→ Required work:
Using the Charter of the Nominating and Corporate Governance Committee, answer the following questions.
1. In what jurisdiction is ALE Group Holding Limited a company?
2. To whom does the Committee recommend proposed changes to the Charter for approval?
3. What is the minimum number of Board members of which the Committee must consist?

Passage section start

Exhibit 99.9
ALE Group Holding Limited
Charter of the Nominating and Corporate Governance Committee
of the Board of Directors
This Charter governs the operations of the Nominating and Corporate Governance Committee (the “Committee”) of the Board of Directors of ALE Group Holding Limited, a British Virgin Islands company (the “Company”). The Committee shall review and reassess the adequacy of the Charter annually or at such other times as the Committee deems appropriate and recommend any proposed changes to the Board of Directors of the Company (the “Board”) for approval.
Organization
The Committee shall consist of at least two (2) members of the Board. Each member shall be free from any relationship that, as determined by the Board, would interfere with the exercise of his or her independent judgment and will meet the required standards for independence required of members of the Company’s audit committee as set forth in applicable rules and regulations of The NASDAQ Capital Market (“Nasdaq”) and the Securities and Exchange Commission to the extent the Company’s securities are then listed on Nasdaq. The Board shall appoint the members of the Committee and the Committee chairperson (the “Chairperson”).

Passage section end
Extracted data section start

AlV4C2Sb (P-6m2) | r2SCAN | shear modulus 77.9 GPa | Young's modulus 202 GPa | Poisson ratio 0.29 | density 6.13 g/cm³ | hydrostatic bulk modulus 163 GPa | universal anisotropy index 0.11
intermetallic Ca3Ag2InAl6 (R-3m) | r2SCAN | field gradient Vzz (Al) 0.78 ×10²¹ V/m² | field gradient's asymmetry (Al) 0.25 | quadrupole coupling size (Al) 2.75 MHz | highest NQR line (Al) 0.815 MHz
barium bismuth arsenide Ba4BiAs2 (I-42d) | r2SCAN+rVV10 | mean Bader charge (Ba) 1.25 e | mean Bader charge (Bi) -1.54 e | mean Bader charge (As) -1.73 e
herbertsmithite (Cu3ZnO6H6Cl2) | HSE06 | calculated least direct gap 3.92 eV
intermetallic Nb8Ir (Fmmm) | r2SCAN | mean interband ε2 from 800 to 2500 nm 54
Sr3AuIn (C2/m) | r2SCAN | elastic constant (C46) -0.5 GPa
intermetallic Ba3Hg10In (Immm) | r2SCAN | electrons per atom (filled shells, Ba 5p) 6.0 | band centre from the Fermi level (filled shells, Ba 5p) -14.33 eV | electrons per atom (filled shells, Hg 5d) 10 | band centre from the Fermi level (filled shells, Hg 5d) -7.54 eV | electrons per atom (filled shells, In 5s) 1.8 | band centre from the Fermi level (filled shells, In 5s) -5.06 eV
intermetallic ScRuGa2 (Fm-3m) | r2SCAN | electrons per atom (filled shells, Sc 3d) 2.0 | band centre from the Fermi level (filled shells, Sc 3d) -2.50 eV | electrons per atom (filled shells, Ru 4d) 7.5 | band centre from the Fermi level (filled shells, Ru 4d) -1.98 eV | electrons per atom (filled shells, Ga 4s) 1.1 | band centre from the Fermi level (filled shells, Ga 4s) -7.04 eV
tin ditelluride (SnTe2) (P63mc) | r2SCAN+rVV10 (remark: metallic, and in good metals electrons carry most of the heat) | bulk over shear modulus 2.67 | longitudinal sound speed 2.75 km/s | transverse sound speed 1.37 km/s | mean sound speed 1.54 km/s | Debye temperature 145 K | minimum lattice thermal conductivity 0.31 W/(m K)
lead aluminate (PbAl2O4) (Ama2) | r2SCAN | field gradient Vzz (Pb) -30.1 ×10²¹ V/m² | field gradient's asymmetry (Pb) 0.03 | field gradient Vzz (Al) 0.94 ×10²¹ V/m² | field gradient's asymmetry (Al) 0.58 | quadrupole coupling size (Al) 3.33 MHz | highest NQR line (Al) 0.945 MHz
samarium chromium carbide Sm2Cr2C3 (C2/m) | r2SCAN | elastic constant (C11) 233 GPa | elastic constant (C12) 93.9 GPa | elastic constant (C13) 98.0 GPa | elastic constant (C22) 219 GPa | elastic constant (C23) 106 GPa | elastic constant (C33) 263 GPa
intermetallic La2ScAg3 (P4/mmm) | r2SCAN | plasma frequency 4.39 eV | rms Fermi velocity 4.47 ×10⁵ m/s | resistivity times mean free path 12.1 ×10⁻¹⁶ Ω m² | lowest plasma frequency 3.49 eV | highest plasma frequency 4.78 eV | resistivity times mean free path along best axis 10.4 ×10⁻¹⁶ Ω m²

Extracted data section end
Extracted data section start

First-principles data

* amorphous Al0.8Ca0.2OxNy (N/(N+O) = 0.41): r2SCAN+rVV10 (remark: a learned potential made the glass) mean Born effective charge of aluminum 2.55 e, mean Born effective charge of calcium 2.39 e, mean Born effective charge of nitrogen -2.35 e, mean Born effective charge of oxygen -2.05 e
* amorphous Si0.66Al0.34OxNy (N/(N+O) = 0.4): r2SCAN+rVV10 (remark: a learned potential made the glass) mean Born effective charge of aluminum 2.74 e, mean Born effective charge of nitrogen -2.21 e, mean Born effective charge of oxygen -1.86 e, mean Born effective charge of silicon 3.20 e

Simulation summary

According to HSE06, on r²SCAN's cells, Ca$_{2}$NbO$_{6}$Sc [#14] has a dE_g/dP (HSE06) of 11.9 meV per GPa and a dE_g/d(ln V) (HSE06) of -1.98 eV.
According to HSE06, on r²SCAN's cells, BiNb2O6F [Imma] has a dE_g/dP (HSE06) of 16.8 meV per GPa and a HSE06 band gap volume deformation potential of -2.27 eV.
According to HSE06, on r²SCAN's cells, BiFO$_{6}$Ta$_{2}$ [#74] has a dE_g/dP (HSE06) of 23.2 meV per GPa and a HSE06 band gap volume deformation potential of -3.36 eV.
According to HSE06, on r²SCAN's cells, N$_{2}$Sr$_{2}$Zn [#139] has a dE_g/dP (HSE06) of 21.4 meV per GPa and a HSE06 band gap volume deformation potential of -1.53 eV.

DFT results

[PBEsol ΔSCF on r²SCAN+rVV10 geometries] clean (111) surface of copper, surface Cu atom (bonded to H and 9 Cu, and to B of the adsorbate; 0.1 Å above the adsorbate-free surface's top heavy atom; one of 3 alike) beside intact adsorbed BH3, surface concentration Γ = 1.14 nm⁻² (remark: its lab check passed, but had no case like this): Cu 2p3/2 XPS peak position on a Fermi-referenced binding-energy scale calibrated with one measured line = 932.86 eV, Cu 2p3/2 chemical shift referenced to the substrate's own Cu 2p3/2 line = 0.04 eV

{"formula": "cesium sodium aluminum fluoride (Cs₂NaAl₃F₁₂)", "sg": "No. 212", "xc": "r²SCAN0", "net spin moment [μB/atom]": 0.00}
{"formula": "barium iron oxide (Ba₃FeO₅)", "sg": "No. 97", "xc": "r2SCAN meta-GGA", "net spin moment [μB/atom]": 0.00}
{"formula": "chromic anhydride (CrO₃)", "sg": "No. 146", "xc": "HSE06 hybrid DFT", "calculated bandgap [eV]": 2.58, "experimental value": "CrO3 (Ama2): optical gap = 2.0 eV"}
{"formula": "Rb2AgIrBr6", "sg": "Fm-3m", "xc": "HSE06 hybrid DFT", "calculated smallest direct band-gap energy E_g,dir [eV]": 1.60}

Extracted data section end
Extracted data section start

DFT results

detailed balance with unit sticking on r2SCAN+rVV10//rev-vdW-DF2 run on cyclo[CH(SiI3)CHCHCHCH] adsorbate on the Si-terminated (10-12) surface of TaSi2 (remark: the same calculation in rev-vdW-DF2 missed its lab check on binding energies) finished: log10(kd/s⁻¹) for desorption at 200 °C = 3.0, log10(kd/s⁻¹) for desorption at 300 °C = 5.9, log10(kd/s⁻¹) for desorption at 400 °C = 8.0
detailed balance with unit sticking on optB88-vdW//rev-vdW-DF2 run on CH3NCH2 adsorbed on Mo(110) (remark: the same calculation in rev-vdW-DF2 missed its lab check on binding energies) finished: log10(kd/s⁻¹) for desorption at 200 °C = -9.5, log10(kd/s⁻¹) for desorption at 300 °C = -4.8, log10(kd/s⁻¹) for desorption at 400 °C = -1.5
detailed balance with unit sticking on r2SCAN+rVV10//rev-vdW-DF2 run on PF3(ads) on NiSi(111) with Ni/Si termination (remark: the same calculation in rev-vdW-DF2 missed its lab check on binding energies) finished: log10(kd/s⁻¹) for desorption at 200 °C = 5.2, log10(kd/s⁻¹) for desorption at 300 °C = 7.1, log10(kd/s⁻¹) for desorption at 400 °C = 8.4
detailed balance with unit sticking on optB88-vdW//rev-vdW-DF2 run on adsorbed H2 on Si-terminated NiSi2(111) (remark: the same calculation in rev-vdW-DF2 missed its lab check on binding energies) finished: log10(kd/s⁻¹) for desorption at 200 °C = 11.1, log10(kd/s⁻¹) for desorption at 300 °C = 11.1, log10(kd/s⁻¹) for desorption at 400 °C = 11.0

Extracted data section end

→ Task output:
1. The British Virgin Islands.
2. The Board of Directors of the Company.
3. Two.